# Capitalization Rates - Posted by Berwyn

#1

Posted by Dave T on December 19, 1998 at 21:40:39:

I am also looking at a multi-unit property that falls into the commercial loan category.

My loan officer uses a 10% Cap rate as a rough estimator of the value of the property which affects the size of the loan that I can apply for.

This does not directly answer your question, but if my bank is expecting a minimum 10%, then I can’t work with lower figures.

#2

Capitalization Rates - Posted by Berwyn

Posted by Berwyn on December 19, 1998 at 20:46:57:

I know that cap rate is one way to figure a property’s value, and how to figure the cap rate. (NOI divided by price). All the examples I’ve seen for explaining is use 10%, presumably because its easy to do the math.
My question is this: What is usual to expect for a realistic cap rate? Is it a matter of personal taste, or does it follow the RE market like a GRM (Gross Rent Multiplier)?

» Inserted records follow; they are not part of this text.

Calculated properties

- In$_{2}$TaTi$_{3}$ (P-3m1, No. 164), (10-10) surface, film thickness 12.1 Å: GGA-PBEsol electronic density of states near the Fermi level (within about 0.2 eV) 1.033 states/eV per atom
- Cd$_{3}$Mg$_{2}$S$_{4}$Se (Imm2, No. 44): HSE cell volume per atom 25 Å³/atom
- NiVGe (Pnma, No. 62), (001) surface, film thickness 7.0 Å: OFR2 E$_{vac}$ − E$_{F}$ 4.4 eV
- niobium tetratelluride (C2/c, No. 15), Nb-site Bi, 1 of 6 replaced: MACE-MPA-0 (machine-learned potential) ΔE$_{sub}$ 2.6 eV
- PdMoTiZr (F-43m, No. 216), (110) surface, film thickness 9.1 Å: r²SCAN electronic density of states near the Fermi level (within about 0.2 eV) 0.766 states/eV per atom
- HfTlS$_{2}$F (P2$_{1}$/m, No. 11): SevenNet-l3i5 (machine-learned potential) cell volume per atom 24 Å³/atom
- Ba2SrAg6 (P-31m), neutral Sr-on-Ba antisite, 27-atom cell: HSE electronic density of states near the Fermi level (within about 0.4 eV) 0.352 states/eV per atom
- Mg$_{2}$SrBaSi$_{2}$ (P4mm, No. 99): r²SCAN electronic density of states near the Fermi level (within about 0.4 eV) 0.096 states/eV per atom
- Ti$_{4}$CO$_{5}$ (C2/m, No. 12), (100) surface, film thickness 18.3 Å: r²SCAN E$_{surf}$ 0.8 J/m²
- Tl$_{2}$TeCl$_{4}$IBr (I4, No. 79): GGA-PBEsol cell volume per atom 31 Å³/atom
- Ba$_{4}$SSe$_{3}$ (R-3m, No. 166): PET-MAD-S 1.6 (machine-learned potential) C$_{44}$ 30.85 GPa, Poisson's ratio (Hill) 0.247, aggregate compressional wave velocity V$_{P}$ 3.938 km s⁻¹, v$_{t}$ (polycrystal) 2.283 km s⁻¹, Debye temperature from elastic constants 229.2 K
- Sn$_{2}$TeSe$_{6}$, neutral Sn on the Se site (next to 1 Sn and 2 Te) in a sheet, 27-site supercell: r2SCAN+D3(BJ) calculated maximum bandgap in the neighbourhood of the Fermi energy 0.902 eV, calculated HOMO-LUMO gap 0.902 eV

Just for example, on this 8-plex I’d mentioned earlier. Anticipated NOI is \$14,384. If I pay the full asking price of \$149,800 (not like I would), it gives a cap rate of 9.6%.
Would the above average investor (what I expect to find here) settle for that, or try to work up to, say, 12.5?

Thanx
Berwyn

#3

Re: Capitalization Rates - Posted by Paul

Posted by Paul on December 20, 1998 at 21:14:46:

Cap rates follow the market and can be extracted from sales just as a GRM. Be careful when doing this though. Make sure when you extract cap rates that you know if the comp’s NOI includes a mgt fee and a reserve for replacement, just to make sure you are comparing apples with apples. It’s debateable whether or not to include these items for smaller apts., but just be sure you are consistent. As far as the 10% cap rate, that is a VERY rough rule of thumb. As a commercial review appraiser, I see cap rates all over the board. Properties of similar age, condition, size, income potential, will generally have a tight range of cap rates. If you can buy a property at the high end of the indicated range, then you’re doing ok. But more important is your cash flow. As an old boss of mine used to say, its no longer “location, location, location” that’s important, but “cash flow, cash flow, cash flow”.

There’s another way to calculate a cap rate, called the band-of-investment, which builds the rate from the mortgage and equity portions of the investment. It’s fairly simple and is based on the loan-to-value, the mortgage terms and your annual equity return requirement. The equation is as follows:

Assume: 75% LTV, 7.5% 15 year loan, 12% annual return on equity invested.

## mortgage .75 x .11124 = .08343 equity .25 x .12 = .03000

cap rate = .11343

The .11124 is called the mortgage constant, you need a financial calculator or mortgage tables to get this number. It is the number, which when multiplied by the loan amt. gives you the monthly payment.